If there is no output, whats the longest you want us to wait while it runs? How much do you care about unique OS/arch/cpu/fs combinations (what factors shouldn't matter)? I assume you want just one reader and one writer, started in the order listed in the source?
I currently have it running on SMP(quad) FreeBSD 6.2-STABLE amd64 Sat Jun 16 2007 on both ufs2 and nfs to our NetApp, and UP FreeBSD 6.2-STABLE i386 Tue Jan 16 2007 on ufs2, maybe some more systems after I send this mail, and a little later I can try it on UP FreeBSD 7 with zfs. The ones I already have running for a few minutes have printed nothing so far.
On Wed, Jun 20, 2007 at 02:41:42AM +0300, Timo Sirainen wrote:
http://dovecot.org/tmp/concurrency.c
I'd want to know what results this program gives with different systems. Please test and reply (but don't bother if someone already replied with the same OS+result). I expect it to print:
- SMP kernels: "page size cut" once in a while
- UP (uniprocessor) kernels: Nothing
- The most important thing is that it never prints "broken data"
It might take a while for it to print anything. With my computer it takes anything from a few seconds to a minute or so. See the file itself for compiling/running instructions.
So far I've tested only with Linux 2.6.21 x86-64/SMP and a slow Solaris/Sparc/UP.
If you're interested in knowing what this is about:
Dovecot writes to dovecot.index.log files by first writing the transaction with its size being 0. After that it writes the 4 size bytes again (using a bit special format with all bytes ORed with 0x80).
I expected that when another process is read()ing the file and it notices the size being valid (all bytes having 0x80) that the whole transaction could always be read. But looks like if the size happens to be just before a memory page boundary, it's possible that the updated size is read, but the rest of the transaction isn't.
On Tue, 2007-06-19 at 20:16 -0400, Adam McDougall wrote:
If there is no output, whats the longest you want us to wait while it runs?
I think if it hasn't printed anything for 15 minutes it's pretty safe to assume it's not going to print anything.
How much do you care about unique OS/arch/cpu/fs combinations (what factors shouldn't matter)? I assume you want just one reader and one writer, started in the order listed in the source?
I don't think filesystem or CPU would matter, but I'm not a kernel coder so I'm not sure. I think the main difference is what kernel is being used.
The reader and writer processes probably need to be running in different CPUs to get the problem, so you could start 3 readers just to be sure.
The ones I already have running for a few minutes have printed nothing so far.
I guess it's possible that FreeBSD handles this the way I originally expected Linux to handle it.
On Wed, Jun 20, 2007 at 03:31:21AM +0300, Timo Sirainen wrote:
On Tue, 2007-06-19 at 20:16 -0400, Adam McDougall wrote:
If there is no output, whats the longest you want us to wait while it runs?
I think if it hasn't printed anything for 15 minutes it's pretty safe to assume it's not going to print anything.
Okay.
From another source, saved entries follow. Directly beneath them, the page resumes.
These calculated values have been blurred a little, so none is exact.

Checked the approximate hybrid DFT (HSE06) energy of the highest-lying transition state in which the impurity atom moves for vacancy-assisted diffusion of substitutional S on N sites in AlN (+2 charge state) (remark: The guest and the vacancy have formal charges of one sign, so they may repel, and be kept together only by the definition) and got about 4.9 eV.
Density functional theory with approximate hybrid DFT (HSE06) puts the migration barrier along [1 0 0] for vacancy-assisted diffusion of substitutional C on O sites in HfSiO4 (I4_1/amd, zircon-type, neutral) (remark: In r2SCAN a form with the empty site further from the guest, or the host further rearranged, lies up to 0.8 eV below the lowest compact form) at 2.07 eV.
Note on the H-vacancy pair (H_i–V_O) in ordered Hf0.5Zr0.5O2 (Pc, an ordered alloy): pairing energy ((V_O-H_i)^{3-} from V_O^{2-} + H_i^{-}, positive means attraction) with approximate PBE0 is 0.81 eV.
Approximate hybrid DFT (HSE06) puts the donor level (+/0) above E_v for the vacancy-N pair (V_B–N_B) in h-BN (P6_3/mmc) at about 2.03 eV.
Approximate r2SCAN (Ansatz, on VASP's structure) puts the change in electron Schottky barrier height for the In-doped a-Ti0.50Si0.50/Si contact (sample 15, dopant on Si site 4 in the film, coordination 6 Ti + 2 Si) at about -0.2 eV.
This section concerns substitutional Si on the Ga or In site at the In0.5Ga0.5P/GaAs(001) heterointerface (1.56×10¹⁴ per cm²), whose interface segregation energy with respect to a bulk-like site in In0.5Ga0.5P in approximate DFT (r2SCAN) is about 0.15 eV.
Q: What is the approximate DFT (r2SCAN) free energy of grain boundary segregation for a solid solution of technetium in tantalum at a temperature of 600 K? A: about 0.01 eV.
We report the approximate hybrid DFT (HSE06) pairing energy (neutral pair from neutral constituents, positive means attraction) for the B-As pair (B_Si–As_Si) in 4H-SiC as 3.65 eV.
Q: What is the approximate DFT (r2SCAN) pairing energy ((P_Si-Si_i)^{+} from P_Si^{+} + Si_i^{0}, positive means attraction) for P on Si's site next to interstitial Si in diamond cubic Si (Fd-3m) (remark: P_Si–Si_i(+1) has rearranged away from the named sites)? A: 0.64 eV.
Q: What is the approximate DFT (r2SCAN) migration energy for two-dimensional diffusion in the (0 0 1) plane for vacancy-assisted diffusion of substitutional O on S sites in MoS2 (P6_3/mmc, bulk 2H, neutral) (remark: At the highest saddle the closed shell isn't the lowest electronic state; If the spin changes on the way, to 2 unpaired electrons, the barrier in r2SCAN could be as low as 2.74 eV; If the spin changes on the way, to 2 unpaired electrons, the barrier in HSE06 could be as low as 2.54 eV)? A: 2.68 eV.
Note that the approximate r2SCAN+rVV10 with HSE06 band edges conduction-band offset (film minus the substrate) for CuCrO2(1-102) grown on cubic GeTe(100) is 1.7 eV.
With exchange and correlation described by approximate hybrid DFT (HSE06), the pairing energy (neutral pair from neutral constituents, positive means attraction) for Ga on Hf's site next to N on O's site in HfZrO4 (Pc, an ordered alloy) is about 1.5 eV.
Here the valence-band offset (film minus the substrate) for Pnma LaGaO3(100) on Pnma SrHfO3(001) is given by approximate r2SCAN+rVV10 with HSE06 band edges as 0.3 eV.

Surrogate-model predictions

zinc-blende SiGe, 1NN complex of N substituting for Ge with Be on the Ge sublattice, an ordered alloy by ML-HSE06 => binding energy evaluated at the valence band's top 0.73 eV
polar orthorhombic HfO2, substitutional Nb on the Hf site directly beside substitutional Zr on the Hf site by ML-predicted HSE06 (remark: shallow levels aren't counted) => thermodynamic charge transition level (-1/-2) from the valence band 5.63 eV
zinc-blende InP [F-43m], nearest-neighbour configuration of the Sc-on-In substitution and the F_P substitutional defect by estimated HSE06 => binding energy (positive if they attract) (F_P(+1) + Sc_In(0) → F_P–Sc_In(+1)) 0.43 eV
silicon, Ta in interstitial configuration in the +2 charge state by surrogate HSE06 => migration barrier 2.35 eV
SnO [P4/nmm], Br interstitial in the +1 charge state, tetragonal by ML-r2SCAN => migration enthalpy 0.77 eV
Ge [Fd-3m], interstitial Mn [0], diamond-cubic by surrogate r2SCAN => energy barrier for diffusion (excluding formation) 0.33 eV
low quartz (SiO2), chromium interstitial beside a silicon vacancy by ML-predicted HSE06 (remark: shallow levels aren't counted) => ε(-3/-4) measured down from the conduction band edge 0.19 eV
bixbyite Y2O3, Cu_Y-Mo_Y pair by ML-HSE06 => stabilization energy of the pair in Cu_Y(-1) + Mo_Y(+3) → Cu_Y–Mo_Y(+2) 1.39 eV
BeO, vacancy-mediated W_Be (V_Be partner) with charge -2, wurtzite by ML-estimated r2SCAN => kinetic barrier to long-range diffusion 2.61 eV
corundum (Al2O3), one Li atom in place of a host Al atom and Zn on the Al sublattice side by side by ML-estimated HSE06 (remark: shallow levels aren't counted) => location of ε(-2/-3) above the valence band edge 2.34 eV
bulk hexagonal BN, W_B substitution next to a chromium interstitial by surrogate HSE06 => complex binding energy for total charge +5 -2.77 eV
InGaZnO4 [P2/m], complex of a Be atom occupying a Zn site and Y replacing an In atom, an ordered alloy by surrogate HSE06 => binding energy, neutral complex from neutral partners 0.09 eV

Machine-learning estimates, not calculations

Within ML-predicted HSE06, diffusing Cr interstitials with charge 0 in zinc-blende ZnTe is found to have a long-range migration barrier of 0.74 eV.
Machine-learning estimates, not calculations

ML-estimated r2SCAN+rVV10 run on trigonal Hf2N2S(0001)/cubic PbF2(111) interface finished: work of separation = 0.9 J m-2
ML-estimated r2SCAN+rVV10 run on orthorhombic YSi(001)/cubic Co2MnSi(110) interface finished: work of separation = 2.65 J m-2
Estimated by a model fitted to DFT

crystal  theory  remark  work of separation [J/m²]
Pm-3n W(110) on Pnma GdAlO3(100)  ML-predicted r²SCAN+rVV10  this method failed a lab check: work of separation  2.7
I41/amd Sn(110) on P4/mbm Ta3B2(110)  ML-predicted r²SCAN+rVV10  -  3.1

Some I stopped after half an hour, some I had running until now (hours later). I tested on a couple FreeBSD systems with 6.2-stablesomething or 7-current, no messages at all. I tested on a 6-way 750mhz Ultrasparc in solaris 9, running one writer and 6 readers, no messages at all.
How much do you care about unique OS/arch/cpu/fs combinations (what factors shouldn't matter)? I assume you want just one reader and one writer, started in the order listed in the source?
I don't think filesystem or CPU would matter, but I'm not a kernel coder so I'm not sure. I think the main difference is what kernel is being used.
The reader and writer processes probably need to be running in different CPUs to get the problem, so you could start 3 readers just to be sure.
I made sure on one system each of 6.2, 7.0, and solaris 9 I ran one reader for each core.
The ones I already have running for a few minutes have printed nothing so far.
I guess it's possible that FreeBSD handles this the way I originally expected Linux to handle it.
NetBSD 3.1 (GENERIC)
No output, as expected after about 15min running.
Daniel.
Timo Sirainen wrote:
http://dovecot.org/tmp/concurrency.c
I'd want to know what results this program gives with different systems. Please test and reply (but don't bother if someone already replied with the same OS+result). I expect it to print:
- SMP kernels: "page size cut" once in a while
- UP (uniprocessor) kernels: Nothing
- The most important thing is that it never prints "broken data"
It might take a while for it to print anything. With my computer it takes anything from a few seconds to a minute or so. See the file itself for compiling/running instructions.
So far I've tested only with Linux 2.6.21 x86-64/SMP and a slow Solaris/Sparc/UP.
If you're interested in knowing what this is about:
Dovecot writes to dovecot.index.log files by first writing the transaction with its size being 0. After that it writes the 4 size bytes again (using a bit special format with all bytes ORed with 0x80).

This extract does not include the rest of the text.